VELLORE:“It is a divine experience to fly the aircraft, which is laced with powerful and modern equipment,” said a young pilot who has flown the majestic P-8I aircraft for over 5,000 hours.
The young pilot, beaming with confidence to take on any challenge when he is control of the P-8I aircraft, is one of the 50 officers and 228 sailors of the INAS 312 A squadron. He was part of the search operation of the Malaysian aircraft MH 370.
The pilot explained the capability of the aircraft to this correspondent during an exclusive interview inside the aircraft.
The pilot underwent over three months of training in Seattle to fly the aircraft, which is mounted with sensors for maritime reconnaissance, electronic intelligence missions and anti-submarine. They were not only built for detecting targets -- passive or active -- but also to destroy them since they are equipped with highly potent anti-surface and anti-submarine weapons.

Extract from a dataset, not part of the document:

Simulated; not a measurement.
{"formula": "ZnSiAs2", "space_group": "I-42d", "property": "the electronic and static permittivities, Born charges and optical vibrations at Γ", "method": {"name": "the dielectric response, starting from the crystal as relaxed in RPBE", "program": "our DFT code", "run_in": "RPBE", "as_run": ["Our DFT code calculated the response to a field and the vibrations at Γ by perturbation theory in RPBE, for the relaxed crystal. The k-mesh may be coarse for the vibrations. It wasn't refined further, since a small error in their forces would change the static permittivity by under 4%."], "by_quantity": ["birefringence: RPBE, of the electrons alone, at long wavelengths; in size", "refractive index: RPBE, of the electrons alone, at long wavelengths"], "in_general": "Perturbation theory gives the electronic permittivity and, except in most magnets, the Born charges. Where it can't take the ground state's functional, another stands in. Harmonic vibrations give the ions' part. Against measurements, r²SCAN's electronic permittivity was typically 5% off (HSE06's 2%), at worst 31% high or 66% low, and the top frequency 3%. Across 120 crystals, r²SCAN's static permittivity was typically 4% off below 20, and 21% above. Our DFT code gives the electrons' response and force constants. A repeat uses VASP. Our own scripts take slopes where runs give only forces or Berry phases, impose symmetry and sum rules, find the modes, and apply Gonze and Lee's formulas.", "caveats": ["In our tests r²SCAN's ε∞ was 7% above measurement in GaAs, but 29% in Cu₂O, whose band edge has d states."]}, "notes": ["Our DFT code calculated the response to a field and the vibrations at Γ by perturbation theory in RPBE, for the relaxed crystal. The k-mesh may be coarse for the vibrations. It wasn't refined further, since a small error in their forces would change the static permittivity by under 4%."], "caution": "Some of these results are doubtful; see the notes after them.", "values": {"electronic_permittivity": 13.13, "static_permittivity": 15.1, "refractive_index": 3.623, "birefringence": 0.058, "lowest_optical_vibration_at_Γ_in_cm⁻¹": 74, "highest_vibration_at_Γ_without_the_longitudinal_shift_in_cm⁻¹": 370, "highest_vibration_at_Γ_with_the_longitudinal_shift_in_cm⁻¹": 381}, "structure": {"cell": {"a": 5.727, "c": 11.135}, "sites": [["Zn", "4a", 0, 0, 0], ["Si", "4b", 0, 0, 0.5], ["As", "8d", 0.2645, 0.25, 0.125]], "relaxed_in": "RPBE", "starting_structure": "a calculated one from the Materials Project"}, "notes_on_the_results": {"notes": ["Electronic permittivity ε∞, with the ions held: 12.99 in the plane of a and b and 13.41 along c, with a mean of 13.13. Well below the gap and above the vibrations, the mean gives a refractive index of 3.623, and the birefringence is 0.058, with the higher index for a field along c. In RPBE, whose gaps are usually too narrow, the least direct gap is only 0.81 eV, so the index and the figures that follow from it may be too large. In our tests r²SCAN's ε∞ was 7% above measurement in GaAs, but 29% in Cu₂O, whose band edge has d states.", "Born charges in e, as means over directions: Zn +1.98 (principal values +1.75, +2.09 and +2.09), Si +1.76, As −1.87.", "Static permittivity, with the ions free and the cell held: 15.1 in the plane of a and b and 15.1 along c, with a mean of 15.1. Of the 1.98 that the ions add to the mean, 0.47 comes from the vibration at 370 cm⁻¹ (kinetic energy 80% Si and 19% As), 0.41 from that at 188 cm⁻¹ (57% Zn and 37% As) and 0.31 from that at 212 cm⁻¹ (57% As and 42% Zn). The lowest vibration that adds 0.1 or more is at 124 cm⁻¹ (64% As, 20% Zn and 16% Si), and adds 0.19. The polar vibrations' mean frequency, weighted by what each adds and taken over inverse squares, is 215 cm⁻¹. That leaves out those under 124 cm⁻¹, which together add only 0.08.", "Optical vibrations at Γ, without the longitudinal shift, in cm⁻¹: 74* (×2), 103, 103*, 124* (×2), 185, 186, 188* (×2), 207, 212* (×2), 221, 223*, 347* (×2), 351*, 367, 370* (×2). Those marked * are infrared-active. The lowest one's kinetic energy is 53% Zn and 44% As, and the highest one's 80% Si and 19% As. With the field that a long polar wave brings, the highest frequency in any direction is 381 cm⁻¹."], "on_the_method": {"caveats": ["In RPBE, whose gaps are usually too narrow, the least direct gap is only 0.81 eV, so the index and the figures that follow from it may be too large."]}}, "run_times": {"this_calculation": ["Our DFT code, RPBE DFPT Γ-point phonons, permittivity and Born charges with their ground state (8 atoms, 147 k-points, 256-point k-mesh for the field's response in a reduced basis): 2.8 min on 16 vCPUs (Intel Xeon).", "Our DFT code, RPBE DFPT permittivity and Born charges with their ground state (8 atoms, 600 k-points, 4,752-point non-uniform k-mesh for the field's response in a reduced basis): 11 min on 32 vCPUs (Intel Xeon).", "Together these used 6.7 vCPU-hours."]}}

“The sensor gives minute details and visuals of an object that is 150 nautical miles away using a 300 micron microscope infrared surveillance camera. The modern sensors also help detect submarines that are 9,000 feet under the sea,” said the co-pilot. Each crew comprises two pilots, five observers and two inflight technicians. It can accommodate 50 personnel onboard.
The aircraft has an anti-submarine suit and can carry 126 sonobuoys. There are three launching pads, and each have 10 launchers, which are located on the middle of the aircraft and three manual launchers.

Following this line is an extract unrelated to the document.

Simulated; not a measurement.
{"formula": "CaPdP2O7", "space_group": "Imma", "property": "point defect", "of": {"defect": "La on Ca's site"}, "method": {"name": "r²SCAN supercell at one k-point, searched from several starting structures in PBEsol, corrected for its size, and set against HSE06's band edges", "program": "VASP 6.6.1, with our DFT code for the band edges and the permittivity, and pydefect 0.10.1 for the correction"}, "notes": ["Charges from +1 to −1 were calculated, in a supercell of 110 atoms whose images lie 11.5 Å apart. There, at one mean-value k-point, away from Γ, VASP relaxed ten defect structures with PBEsol, and then, with r²SCAN, the best at each charge that the defect held. A relaxation stops, often at its first step in the second functional, once it is predicted to gain under 4 meV more in the first or 8 meV in the second, and that gain is counted. One that runs out of steps may have up to 50 meV left. The size correction (after Kumagai and Oba) uses a static permittivity of 6.6 to 15.7 by axis.", "Only the nearest neighbours are listed, so longer bonds may be left out."], "caution": "Some of these results are doubtful; see the notes after them.", "values": {"host_band_gap_eV": 2.37, "stable_charges": [1, 0], "further_charges_may_be_stable": true, "transition_levels": [{"charges": "+1/0", "above_valence_band_eV": null, "below_conduction_band_eV": null}], "formation_energy_with_fermi_level_at_valence_band_top_eV": {"+1": -0.2, "0": null}, "formation_energy_with_fermi_level_in_mid_gap_eV": 0.98, "growth_for_these_energies": {"favours_the_defect": "most", "chemical_potentials_from_elements_at_0_K_eV": {"La": -10.19, "Ca": -7.78}, "in_equilibrium_with": ["elemental Pd", "solid PdO from the Materials Project", "solid LaPO₄ from the Materials Project", "solid LaP₃O₉ from the Materials Project"]}}, "structure": {"cell": {"a": 5.873, "b": 12.963, "c": 7.26}, "sites": [["Ca", "4a", 0, 0, 0], ["Pd", "4c", 0.25, 0.25, 0.25], ["P", "8h", 0, 0.1398, 0.5616], ["O", "4e", 0, 0.25, 0.6632], ["O", "8h", 0, 0.0574, 0.7031], ["O", "16j", 0.2192, 0.1374, 0.4434]], "relaxed_in": "r²SCAN", "starting_structure": "a calculated one from the Materials Cloud three-dimensional crystals database, as copied in the data set Massive Atomic Diversity"}, "ground_state": {"method": "r²SCAN", "program": "our DFT code", "energy_above_hull_meV_per_atom": 0, "magnetic_order": "none"}, "notes_on_the_results": {"notes": ["Aligned by the mean electrostatic potential, HSE06's valence-band top lies 0.99 eV below r²SCAN's, and its conduction-band bottom 0.66 eV above r²SCAN's, whose gap is 0.72 eV with the supercell's settings. Unless it is said below, a deep level stays put while those edges move, so its depth changes by that edge's shift.", "The level (+1/0) isn't settled: at a charge of 0, not every starting structure settled in the search for a distortion that traps its electron. It isn't known whether the defect can turn negative.", "At a charge of +1, it has 6 O at 2.33 to 2.51 Å, where Ca had 6 O at 2.28 to 2.46 Å.", "Where La has a partly filled d or f shell, its levels are less sure, since r²SCAN misplaces such a shell. At a charge of −1 the extra electrons spread widely from each of the search's usual starting structures that settled in PBEsol, whose conduction band lies too low. So four distorted starting structures were relaxed again at a k-point where that band lies 0.10 eV higher. None gave a settled structure with those electrons localised in the gap. A DX centre isn't ruled out.", "These further numbers aren't settled. At a charge of 0 the search for a trapped electron found one that is bound by 0.65 eV, but its level reached the gap's other edge, where this method can't follow it. The distortion that traps the electron costs 0.86 eV, so that its light would peak at 0.86 eV. With a calculated band mass of 3.3 free-electron masses, a hydrogen-like model would bind the electron at a charge of 0 by roughly 0.55 eV, though it doesn't hold for so tight an orbit.", "These numbers aren't settled, and are only for information. With the Fermi level at the valence-band top, the formation energy came out at 1.92 eV or less at a charge of 0. A bound isn't a run's energy, but that of the next charge with a weakly bound carrier added.", "O₂ is taken as no richer than at 1000 K and 1 bar, and all else is at 0 K. With the Fermi level less than 0.20 eV above the valence-band top its energy is below zero, so it would form until it had pushed the Fermi level back.", "The remaining notes are on the crystal's structure and ground state.", "In our tests on compounds of Rh, Ir, Pd, Pt or Au with oxygen or a halogen, so narrow a gap in r²SCAN was typically 45 to 65% narrower than HSE06's, which may itself be too wide."], "on_the_method": {"known_error": "Twenty donors' levels were 0.15 eV from measured ones on average, but the seven deeper than 0.1 eV were 0.4 off and the worst 1.4; formation energies were 0.5 eV off for Schottky and Frenkel pairs, nearly all in halides, and a like calculation of neutral oxygen vacancies was 0.8 eV off."}}, "run_times": {"this_property": ["Our DFT code, r²SCAN single point (22 atoms, 32 k-points): 9 s on 4 vCPUs (AMD EPYC).", "Our DFT code, HSE06 single point with band energies (22 atoms, 75 k-points, bands at 2 k-points): 2.6 min on 16 vCPUs (AMD EPYC).", "Our DFT code, r²SCAN single point with band energies (22 atoms, 75 k-points, bands at 4 k-points): 14 s on 4 vCPUs (AMD EPYC).", "Our DFT code, r²SCAN DFPT Γ-point phonons, permittivity and Born charges with their ground state (22 atoms, 135 k-points, further k-points of its own for the field's response): 3.1 min on 16 vCPUs (AMD EPYC).", "pydefect, finite-size charge corrections, 12 runs: 2 to 3 s each on 4 vCPUs, summing to 34 s.", "Its runs, timed or not, include those on the perfect crystal, and any on an element, but not those behind its hull of competing phases."]}}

“The sonobuoys can be controlled and guided from electronic support measure (ESM) till they hit and destroy the target,” said the pilot.
The sensors can also detect and pick the signals of radar of counterparts that are 1,500 nautical miles away.
“We can control the activities of the aircraft from the Mission Control Display Unit, which is integrated with the mission system in the cockpit,” he said.